Creating safe and inclusive spaces
July 29, 2020
In 2019 to provide a dedicated space on campus for students, as well as student groups, working to advance social justice, anti-racism, and inclusion. Housed at 140 Stuart St., the space is typically known on campus as the Yellow House.
Deanna Fialho recently joined Student Affairs as its director. In this role, she will lead the development of programs, activities, and services dedicated to supporting the university’s equity-seeking students. The Queen’s Gazette connected with Fialho to learn more about her experience and her goals.
Tell us about your professional background and the work you’ve done to promote equity, diversity, and inclusion (EDI) in your previous positions.
This is a great question, and one that I believe must be rooted in my personal background and identity which has shaped both my approach to equity and desire to come to Queen’s in a meaningful way. I am a first-generation woman born and raised in the Greater Toronto Area. My family is originally from Goa, India and were raised in Karachi, Pakistan, immigrating to Canada in 1971. The value of education was defined clearly for our family by my maternal grandfather who faced the need of re-educating himself as a chartered accountant despite a fruitful education and career in Pakistan. My grandparents on both sides of my family sacrificed a lot for our family and have supported each of their grandchildren to build a bright future in Canada through education.

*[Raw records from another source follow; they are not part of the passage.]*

Computed values

Task: estimate the r2SCAN result for tetragonal AgMg$_{2}$AlS$_{4}$ [I$\bar{4}$2m] (temp. 300 K).
Answer: ω at 50% κ$_{ph}$ accumulation (100 nm grains) 94 cm^-1 and ω at 90% κ$_{ph}$ accumulation (100 nm grains) 229 cm^-1

Task: estimate the r2SCAN result for tetragonal AgCu$_{2}$TaS$_{4}$ [P$\bar{4}$2m] (temp. 600 K).
Answer: ω at 50% κ$_{ph}$ accumulation (100 nm grains) 30 cm^-1 and ω at 90% κ$_{ph}$ accumulation (100 nm grains) 73 cm^-1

(remark: the same calculation in r2SCAN+rVV10 missed its lab check) yield an energy released per atom when isolated adatoms aggregate into the cluster (positive if exothermic) of 0.15 eV, a detachment energy of one atom to an isolated adatom of 0.30 eV and a cohesive energy per atom of the adsorbed cluster, including its bonding to the surface, vs. free atoms (positive = bound) of 1.05 eV. Calculations on Cu_6/β-Si3N4(0001) (bare surface) (lowest-energy isomer identified, without surface reaction) with HSE06+D3(BJ)//r2SCAN+rVV10 (remark: the same calculation in r2SCAN+rVV10 missed its lab check; the surface is metastable, as it has a lower form) yield an energy released per atom when isolated adatoms aggregate into the cluster (positive if exothermic) of 0.21 eV, a cohesive energy per atom of the adsorbed cluster, including its bonding to the surface, vs. free atoms (positive = bound) of 3.42 eV and a splitting energy into 4-atom + 2-atom adsorbed clusters of 0.50 eV. Calculations on a 2-atom Sn cluster on bare NiSi(010), in the setting Pnma, whose b is the shortest axis (putative ground state, reactive adsorption included) with r2SCAN+rVV10 (remark: this method missed its lab check; may include a change of the surface itself; it reacts with the surface, and a lower structure may well be missing; the thin slab distorts; the surface is metastable, as it has a lower form) yield an energy released per atom when isolated adatoms aggregate into the cluster (positive if exothermic) of -0.09 eV and a cohesive energy per atom of the adsorbed cluster, including its bonding to the surface, vs. free atoms (positive = bound) of 4.30 eV. Calculations on Ni cluster with 5 atoms on W(110) (lowest-energy isomer identified, without surface reaction) with r2SCAN+rVV10 (remark: this method missed its lab check) yield an energy released per atom when isolated adatoms aggregate into the cluster (positive if exothermic) of 0.24 eV, a detachment energy of one atom to an isolated adatom of 0.31 eV, a per-atom energy with the bulk metal as zero of -0.12 eV, a cohesive energy per atom of the adsorbed cluster, including its bonding to the surface, vs. free atoms (positive = bound) of 4.97 eV and a splitting energy into 3-atom + 2-atom adsorbed clusters of 0.39 eV. Calculations on a 4-atom W cluster on bare cubic TaN(100), distorted (lowest form found, unreacted with the surface) with PBEsol (remark: the same calculation in r2SCAN+rVV10 missed its lab check; rests on an intact structure that is metastable against reacting with the surface; a soft, vacancy-free slab, unlike the real crystal) yield an energy released per atom when isolated adatoms aggregate into the cluster (positive if exothermic) of 1.84 eV, a detachment energy of one atom to an isolated adatom of 3.15 eV, a per-atom energy with the bulk metal as zero of 2.23 eV, a cohesive energy per atom of the adsorbed cluster, including its bonding to the surface, vs. free atoms (positive = bound) of 6.92 eV and a splitting energy into 2-atom + 2-atom adsorbed clusters of 3.09 eV. Calculations on a 2-atom Co cluster on Pt(111) (lowest form found, unreacted with the surface) with r2SCAN+rVV10 (remark: this method missed its lab check; includes a change of the slab's own moment; the program warned about an electronic state) yield an energy released per atom when isolated adatoms aggregate into the cluster (positive if exothermic) of 0.00 eV, a detachment energy of one atom to an isolated adatom of 0.01 eV and a cohesive energy per atom of the adsorbed cluster, including its bonding to the surface, vs. free atoms (positive = bound) of 4.16 eV. Calculations on the MgO(100)-supported Rh_3 cluster (bare support) (lowest-energy isomer identified, without surface reaction) with rev-vdW-DF2 (remark: the same calculation in r2SCAN+rVV10 missed its lab check) yield an energy released per atom when isolated adatoms aggregate into the cluster (positive if exothermic) of 1.44 eV, a detachment energy of one atom to an isolated adatom of 2.46 eV, a per-atom energy with the bulk metal as zero of 2.95 eV and a cohesive energy per atom of the adsorbed cluster, including its bonding to the surface, vs. free atoms (positive = bound) of 3.16 eV. With rev-vdW-DF2, we obtain for a supported Cu_4 cluster on a single layer of MoSe2 (lowest-energy isomer identified, without surface reaction) (remark: the same calculation in r2SCAN+rVV10 missed its lab check) an energy released per atom when isolated adatoms aggregate into the cluster (positive if exothermic) of 0.77 eV, a detachment energy of one atom to an isolated adatom of 1.21 eV, a per-atom energy with the bulk metal as zero of 1.57 eV, a cohesive energy per atom of the adsorbed cluster, including its bonding to the surface, vs. free atoms (positive = bound) of 2.02 eV and a splitting energy into 2-atom + 2-atom adsorbed clusters of 1.23 eV. With RPBE, we obtain for a 4-atom Ru cluster on bare WC(0001), ending in W (lowest form found, unreacted with the surface) (remark: the same calculation in r2SCAN+rVV10 missed its lab check; a larger cell may hold a lower, longer shape) an energy released per atom when isolated adatoms aggregate into the cluster (positive if exothermic) of 0.14 eV, a detachment energy of one atom to an isolated adatom of 0.14 eV, a per-atom energy with the bulk metal as zero of 0.29 eV, a cohesive energy per atom of the adsorbed cluster, including its bonding to the surface, vs. free atoms (positive = bound) of 5.68 eV and a splitting energy into 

DFT results

DFT-LDA run on KBaP (F-43m) finished: volume per atom = 34.2 Å³ per atom
optB86b-vdW run on LuCo2Ga2 (I4/mmm, No. 139) finished: density of states within about 0.2 eV of the Fermi energy = 0.536 states/eV per atom
r²SCAN+D3(BJ) run on Ge2S3H2 (R-3, No. 148), at 3 GPa finished: volume per atom = 17.8 Å³ per atom
HSE06 hybrid DFT run on Pb2Sn2HgS5 (R3m, No. 160) finished: calculated Eg = 0.50 eV
DFT (PBEsol) run on NbIr2Al5 (I4/mmm, No. 139) (remark: without LO-TO splitting) finished: ω_max(Γ) = 381 cm⁻¹
BLYP run on Y3AlTe6 (R-3, No. 148) (remark: doubtful: it includes the strain energy of another functional's geometry) finished: formation energy from the elements = -1.18 eV atom⁻¹
r2SCAN meta-GGA run on B19 VPt (Pmma), +1.2% uniaxial strain along [100] finished: calculated Eg = 0.00 eV
r2SCAN meta-GGA run on WCu3Al2 (P6_3/mmc, No. 194) finished: volume per atom = 13.2 Å³ per atom
DFT-LDA run on RuSe2 (P42/mnm) finished: volume per atom = 19.4 Å³ per atom [expt.: RuSe2 (Pa-3): volume 17.41 Å³/atom (diffraction)]
rev-vdW-DF2 run on NbSnS2Se2 (P-3m1, No. 164) finished: a = 3.588 Å, unit-cell parameter c = 11.97 Å, density = 5.397 g/cm^3, average nearest-neighbour interatomic distance = 2.600 Å
r2SCAN meta-GGA run on Sc2MnAgC (P4/mmm) (remark: not the ground state; doubtful) finished: B0 = 108 GPa
rVV10 run on CO2 (P4_2/mnm, No. 136), at 0.5 GPa (remark: doubtful: two programs disagree under rVV10) finished: volume per atom = 13.4 Å³ per atom [expt.: CO2 (Pa-3) at ambient pressure: volume 14.82 Å³/atom (150 K, diffraction)]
Compound	Space group	Functional	K_0 [GPa]
As2 Ba1 K1 Zn2	P63/mmc	r2SCAN	39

Calculated properties

Compound & Space group & System & Functional & Result \\
\hline
KGeH3 & Pm & Sb substituting for Ge, 1 in 6 & DFT (r2SCAN) & theoretical widest band gap in the vicinity of the Fermi level 1.801 eV; theoretical ε(lowest unoccupied) − ε(highest occupied) 0.549 eV \\
tetragonal AgAl$_{2}$Te$_{4}$ & P$\bar{4}$2m, tetragonal & - & WC & average DOS within approximately ±0.4 eV of the Fermi level 0.417 states/eV per atom \\
hexagonal LaRhGe & P6$_{3}$/mmc, hexagonal & (11$\bar{2}$0) face, 8.5 Å film & DFT (r2SCAN) & specific surface energy 1.2 J/m² \\
ZrGa2-type TiAl$_{2}$ & - & Ru incorporated on the Al sublattice (Ru$_{Al}$) (site 1 of 3), 12.5% Ru & DFT-LDA & average DOS within approximately ±0.4 eV of the Fermi level 0.726 states/eV per atom \\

| Formula | Symmetry | Case | Theory | Result |
|---|---|---|---|---|
| NiCuAl3 | P3m1, No. 156 | - | PBEsol | formation energy -0.43 eV per atom |
| Cs2KNiF6 | Fm-3m, No. 225 | (110) face, slab thickness = 6.3 Å | r2SCAN | calculated band gap 1.03 eV |
| HgZn2S2Te | P3m1, No. 156 | neutral mercury vacancy, 24 atoms per supercell, pure elements as reference | PET-OMat-S (machine-learned potential) | formation energy 1.69 eV |
| ZnPVO5 | C2/c, No. 15 | neutral phosphorus vacancy, 32-atom supercell | r2SCAN+D3(BJ) | net spin moment of the cell 3 μB; largest spin moment on one atom 0.787 μB |
| Ca3Ni7Zn2 | C2/m | In substituting for Zn, 1 in 6 | PBEsol | density of states within about 0.4 eV of the Fermi level 0.776 states/eV per atom |
| Nb6WRh | I4/mmm, No. 139 | - | r2SCAN | lattice constant a 4.583 Å; lattice constant c 13.07 Å |
| Mo4C3 | R3m | (11-20) surface, 6.0 Å film | r2SCAN | work function 4.24 eV |
| Mg2LaPd2 | I4/mmm | (100) surface, 8.2 Å film | HSE06 | density of states within about 0.2 eV of the Fermi level 0.374 states/eV per atom |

I truly believe in the power of Canada’s post-secondary institutions to build the skills, self-awareness, and innovation that will ultimately drive an equitable future for all.
I spent key years of my early adolescence in a rural Ontario town, which defined for me the incredible value of building community through inclusive learning environments, as well as an early awareness of the risks to safety, development, self-worth, and big aspirations for young people who operate in environments that do not place value on diversity.
Foundational to my work and experience in EDI is a strong understanding of how race, class and gender shape the various power structures that build our current reality. This was fostered through a Master of Educational Leadership and Policy degree from OISE at the University of Toronto and an undergraduate degree in Sociology from Carleton University.
My vision for equity and inclusion is rooted in a strong passion to build environments that foster a sense of belonging, where people feel safe and are empowered to share their identities, and unique experiences. This approach has drawn a vibrant career path for me within Canada’s corporate landscape where I have gained extensive experience and expertise implementing large-scale EDI programs at several large organizations, most recently at KPMG and NAV CANADA.
In the early days of my EDI career, I supported student success programming through a unique grassroots engagement and peer mentorship initiative in Halton Region that brought local communities and the private sector together to empower safe decision-making amongst equity-seeking youth. These early experiences shaped my personal approach to EDI in a powerful way, underscoring the value of including diverse perspectives, experiences, and ideas in every part of the planning process for EDI strategies.
What interested you about the position?
I see the student-centered approach to EDI at Queen’s as central to the future success of the space. The vibrant student clubs currently placed in the Yellow House, as well as the multitude of student leadership and engagement initiatives on campus, make me feel hopeful about the change we can make together to advance a culture of inclusion at Queen’s and in the city of Kingston.
Do you have a sense of what goals you would like to achieve in your new role?
I am prioritizing active listening as my first step to building a strong foundation of support for, and engagement of, student-led EDI initiatives at the Yellow House. My vision includes the creation of safe and accountable spaces for racialized and equity-seeking students and student clubs to hold dialogue and campus-wide engagement on EDI, opportunities to enhance EDI acumen through co-curricular education and resources for all students, as well as creating a physical and virtual hub for EDI resources on campus. Meaningful collaboration and partnership with student clubs in the space are central to bringing this vision alive.
How do you see this role supporting broader efforts to promote equity and inclusion at Queen’s?
I believe together we can create a bright future for all students at Queen’s that is rooted in active celebration and value of diversity within each aspect of our institutional operations. I believe embedding inclusion into the various policies, procedures and structures that shape the student experience at Queen’s will advance a culture of belonging in a strong way, and see the centre as a strong catalyst for this work in collaboration with other units in Student Affairs and the Human Rights and Equity Office.